Files
unibo-ai-notes/src/year1/fundamentals-of-ai-and-kr/module2/sections/_semantic_web.tex
2024-04-21 16:12:14 +02:00

136 lines
6.2 KiB
TeX

\chapter{Web reasoning}
\section{Semantic web}
\begin{description}
\item[Semantic web] \marginnote{Semantic web}
Method to represent and reason on the data available on the web.
Semantic web aims to preserve the characteristics of the web, this includes:
\begin{itemize}
\item Globality.
\item Information distribution.
\item Information inconsistency of contents and links (as everyone can publish).
\item Information incompleteness of contents and links.
\end{itemize}
Information is structured using ontologies and logic is used as inference mechanism.
New knowledge can be derived through proofs.
\item[Uniform resource identifier] \marginnote{URI}
Naming system to uniquely identify concepts.
Each URI corresponds to one and only one concept, but multiple URIs can refer to the same concept.

* _The task_
Using the semantic web notes, respond to each item briefly:
(a) What size is listed for the file?
(b) Which mechanism is used for inference in the semantic web?
(c) How many concepts does each URI correspond to?

* _Dataset excerpt_
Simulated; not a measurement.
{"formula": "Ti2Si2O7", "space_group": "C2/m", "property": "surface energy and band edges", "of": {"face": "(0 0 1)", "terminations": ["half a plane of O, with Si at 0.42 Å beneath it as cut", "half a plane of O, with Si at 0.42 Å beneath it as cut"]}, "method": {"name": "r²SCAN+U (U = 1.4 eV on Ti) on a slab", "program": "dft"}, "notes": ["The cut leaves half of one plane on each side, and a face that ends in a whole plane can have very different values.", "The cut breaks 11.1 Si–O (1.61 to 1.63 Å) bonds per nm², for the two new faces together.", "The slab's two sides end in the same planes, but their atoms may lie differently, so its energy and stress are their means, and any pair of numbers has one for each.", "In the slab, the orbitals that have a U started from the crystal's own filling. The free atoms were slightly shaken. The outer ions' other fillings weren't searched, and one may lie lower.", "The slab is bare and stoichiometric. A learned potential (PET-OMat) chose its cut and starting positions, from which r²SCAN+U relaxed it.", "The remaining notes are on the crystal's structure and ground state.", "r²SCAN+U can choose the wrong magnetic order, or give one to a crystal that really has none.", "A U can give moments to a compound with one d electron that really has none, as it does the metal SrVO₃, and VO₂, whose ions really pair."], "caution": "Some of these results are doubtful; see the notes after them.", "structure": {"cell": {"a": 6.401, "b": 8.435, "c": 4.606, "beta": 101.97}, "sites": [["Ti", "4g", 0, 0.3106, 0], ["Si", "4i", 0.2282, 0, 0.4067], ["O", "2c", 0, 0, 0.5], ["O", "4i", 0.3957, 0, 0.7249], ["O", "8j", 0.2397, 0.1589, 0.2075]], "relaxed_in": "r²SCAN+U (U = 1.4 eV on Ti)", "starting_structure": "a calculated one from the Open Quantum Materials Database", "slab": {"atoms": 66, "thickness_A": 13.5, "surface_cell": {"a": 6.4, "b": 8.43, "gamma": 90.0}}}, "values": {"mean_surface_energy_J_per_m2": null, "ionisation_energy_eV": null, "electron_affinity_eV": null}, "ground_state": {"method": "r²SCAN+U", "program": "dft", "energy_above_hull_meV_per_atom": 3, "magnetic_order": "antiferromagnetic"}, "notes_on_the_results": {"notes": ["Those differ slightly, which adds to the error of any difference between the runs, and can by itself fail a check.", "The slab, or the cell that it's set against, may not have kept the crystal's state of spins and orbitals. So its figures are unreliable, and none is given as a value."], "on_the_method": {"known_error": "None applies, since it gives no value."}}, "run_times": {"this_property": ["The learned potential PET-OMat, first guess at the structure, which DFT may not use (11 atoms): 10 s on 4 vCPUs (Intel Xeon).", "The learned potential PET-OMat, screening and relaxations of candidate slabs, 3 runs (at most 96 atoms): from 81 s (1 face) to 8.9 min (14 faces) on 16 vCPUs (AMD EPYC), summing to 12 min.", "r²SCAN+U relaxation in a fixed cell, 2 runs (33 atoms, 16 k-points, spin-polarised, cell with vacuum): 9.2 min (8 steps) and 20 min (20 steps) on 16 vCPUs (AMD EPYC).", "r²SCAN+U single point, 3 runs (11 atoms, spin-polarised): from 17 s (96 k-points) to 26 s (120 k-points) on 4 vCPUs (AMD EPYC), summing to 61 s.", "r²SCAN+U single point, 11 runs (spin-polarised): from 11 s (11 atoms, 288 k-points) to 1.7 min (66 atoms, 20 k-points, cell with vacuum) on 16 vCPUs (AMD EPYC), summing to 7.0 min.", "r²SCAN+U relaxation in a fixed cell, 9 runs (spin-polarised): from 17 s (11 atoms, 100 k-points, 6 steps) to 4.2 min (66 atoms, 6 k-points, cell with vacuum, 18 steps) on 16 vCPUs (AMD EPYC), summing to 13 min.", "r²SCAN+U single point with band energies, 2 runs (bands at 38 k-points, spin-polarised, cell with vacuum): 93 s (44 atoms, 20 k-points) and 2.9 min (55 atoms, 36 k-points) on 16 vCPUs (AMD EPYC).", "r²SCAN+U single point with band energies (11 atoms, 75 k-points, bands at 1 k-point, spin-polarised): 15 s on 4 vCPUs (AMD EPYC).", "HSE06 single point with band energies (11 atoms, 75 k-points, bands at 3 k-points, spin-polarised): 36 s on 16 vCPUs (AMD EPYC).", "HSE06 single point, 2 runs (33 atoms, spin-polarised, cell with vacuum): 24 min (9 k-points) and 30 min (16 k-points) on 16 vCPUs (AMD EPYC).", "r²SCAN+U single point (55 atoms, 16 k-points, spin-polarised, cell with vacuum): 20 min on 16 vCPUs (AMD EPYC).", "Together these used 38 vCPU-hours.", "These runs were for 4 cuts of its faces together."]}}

* _Written response_
(a) 6.2 KiB
(b) Logic
(c) One and only one